To believe in this theory was to assume that what Anna said on August 3, “fast was a waste of time and the nation wanted a political alternative”, were not Anna’s own words. This line of thought also implied that Anna and Kejriwal were on different pages about converting movement into a political party.
Following is a time-line which chalks out how Anna Hazare and protege Arvind Kejriwal, might have went their own ways:
August 11: Arvind Kejriwal rubbished the talks of differences between him and Anna Hazare calling it a ‘malicious campaign’ ran by a propaganda machinery working overtime. He posted eight consecutive tweets explaining that to start a political party was Anna’s decision and the septuagenarian was not someone who can be persuaded to do something against his will. “For last one year, Anna being projected as a simpleton, an infant who cud be influenced by anyone. Those projecting Anna as a gullible man may try getting Anna to say a single line against his wishes. If he says even once that he doesn’t want us to do that, we will immediately withdraw. Anna clearly directed us to start forming pol (sic) party,” said he. The Anna- Kejriwal split theory appeared buried.

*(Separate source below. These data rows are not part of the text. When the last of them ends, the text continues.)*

Simulation summary

Ba4SiGe3 (Cm), under uniaxial strain of -0.8% in the [010] direction | r2SCAN | density of states within about 0.2 eV of the Fermi level: 0.283 states/eV per atom | energy relative to the unstrained cell: 0.385 meV/atom | uniaxial stress, positive in tension: -0.473 GPa
C4H6N4O3Se2 (P-1), at 1 GPa | HSE06+D3 | volume: 10.8 Å³ per atom
Ni2B3 (P6_3/mmc) | r2SCAN+rVV10 | formation energy: 0.04 eV per atom
KBaP (F-43m) | PET-MAD-S 1.6 (machine-learned potential) | longitudinal speed of sound in a polycrystal: 3.694 km/s | transverse speed of sound in a polycrystal: 1.984 km/s | elastic Debye temperature: 198.3 K
CrPt4AuP (P4/mmm) | r2SCAN | transverse speed of sound in a polycrystal: 1.786 km/s | elastic Debye temperature: 241.2 K
CuAg (Pmma) | PBEsol | bulk modulus: 136 GPa
Hf6NO (R-3) | PBEsol | density of states within about 0.4 eV of the Fermi level: 0.553 states/eV per atom
CsAcTe2 (P6_3/mmc) | PBEsol | elastic constant C33: 39.79 GPa | elastic constant C44: 15.55 GPa | Poisson's ratio (Hill average): 0.274 | longitudinal speed of sound in a polycrystal: 2.718 km/s | transverse speed of sound in a polycrystal: 1.517 km/s | elastic Debye temperature: 142.1 K
MoNi3Cu4 (P-4m2) | PET-OMat-S (machine-learned potential) | bulk modulus: 175 GPa
CoZn3 (I4/mmm), in the unit cell of CoNi3 | LDA | net magnetic moment: 0.00 μB per atom
Li2ZnGeS4 (Aem2) | PBEsol | energy relative to the I-4 order: 9.362 meV/atom
Mg3CdZn3O7 (R3m), -2.4% (0001) biaxial strain | PBEsol | mean electron effective mass: 0.22 electron masses
beryllium oxide (P4_2/mnm), +3% (100) biaxial strain | r2SCAN | mean electron effective mass: 0.55 electron masses
NbSnS2Se2 (P-3m1), -0.5% (0001) biaxial strain | rev-vdW-DF2 | calculated band gap: 0.00 eV
Mg2Hg2ZnTe5 (I-4m2), -1% (001) biaxial strain | OFR2 | hole mass (harmonic mean over directions): 0.225 m_e | energy relative to the unstrained cell: 1.006 meV/atom | mean in-plane stress, positive in tension: -0.438 GPa
Zr2NbMn2 (Immm) | r2SCAN | formation energy: 0.11 eV per atom
Mg2Cu3Si-type Mn2Co3Ge, -1% (11-20) biaxial strain | PBEsol+DMFT | calculated band gap: 0.00 eV
Fe3Co3Pd2 (Fmmm) | r2SCAN (remark: doubtful: it relaxed to a cell whose proportions differ from the given one's by over 8%) | calculated band gap: 0.00 eV
ZrPdGe (Pnma) | PET-OMAD-S (machine-learned potential) | formation energy: -0.99 eV per atom
Cr3Fe (Pm-3n) | PET-OMat-S (machine-learned potential) | shear modulus (Hill average): 108.6 GPa | Young's modulus (Hill average): 280.6 GPa | elastic constant C11: 422.1 GPa | elastic constant C12: 125.2 GPa | elastic constant C44: 87.97 GPa | Poisson's ratio (Hill average): 0.291
Cu2PtNiAl4 (Fmm2) | PBEsol | formation energy: -0.54 eV per atom
ZrTi2Zn3 (P4/mmm) | PBEsol+DMFT | largest lasting moment of a d shell in the paramagnet: 0.174 μB | largest instantaneous moment of a d shell: 1.737 μB | mass enhancement of the quasiparticles: 1.188
Ce2Cu2Cd (Immm) | PBEsol | density: 8.360 g/cm³ | mean distance to the nearest neighbour: 2.723 Å | lattice constant a: 4.579 Å | lattice constant b: 6.037 Å | mean distance from the Ce site to its 15 nearest neighbours: 3.287 Å
Sc2O2Se (Immm) | PBE0 | calculated band gap: 3.84 eV
ZrV2N (P4/nmm) | PET-OMat-S (machine-learned potential) | formation energy: -0.89 eV per atom
FeCo4Si (C2/m) | MACE-MPA-0 (machine-learned potential) | formation energy: -0.15 eV per atom
Au2N4TeSe (P-1), P-1 configuration, 100% heteroatomic pairs | HSE06+D3 | volume: 26.4 Å³ per atom
Ba2PtCu (P2_1/m) | HSE06 | formation energy: -0.48 eV per atom
SrPdTe (I41md) | PBEsol | calculated band gap: 0.00 eV
MgBeSnPbP4 (Aem2) | GW (G0W0@HSE06) | calculated band gap: 0.97 eV
Sb4S2TeSeCl4 (Cm) | rev-vdW-DF2 (remark: doubtful: it relaxed to a cell whose proportions differ from the given one's by over 8%) | hole mass (harmonic mean over directions): 0.980 m_e
ScB12 (Fm-3m) | HSE06 | density of states within about 0.4 eV of the Fermi level: 0.066 states/eV per atom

August 27: It was on this day that the split theory seemed to have re-appeared with Kiran Bedi speaking of ‘two routes’ to fight corruption. The day before, Bedi, founder member of IAC, had refused to participate in the Delhi agitation planned by Kejriwal and his aides, where they attempted to gherao the residences of the prime minister and Sonia Gandhi.
Bedi said that after ending his fast, Anna left political as well as apolitical options open for his supporters. This was contradictory to one of Kejriwal’s August 11 tweets which read, “Anna heeded to public demand n is convinced that there is no road left other than providing pol (sic) alternative.”
Kejriwal reached out to Bedi and tried explaining to her why it was essential to enter the system to clean it. Essentially, it was an exercise to win back Justice (former) Santosh Hegde, Medha Patkar and Akhil Gogoi and many others who supported IAC but were not excited about its political prospects. Like them, Bedi stuck to her point.
By then, pro- movement voices had gathered momentum. More than 100 IAC former volunteers had formed a group and started holding meetings in the national capital and NCR. They argued that the call for political alternative given from Jantar Mantar was not sacrosanct and they could work around it. They wanted to explore the possibility of having Anna on board the non- political movement. They raised doubts on the definition and scale of “jantaa” which wanted the anti- graft movement to turn political. It was no more a whisper campaign but an attempt to consolidate pro- movement activists.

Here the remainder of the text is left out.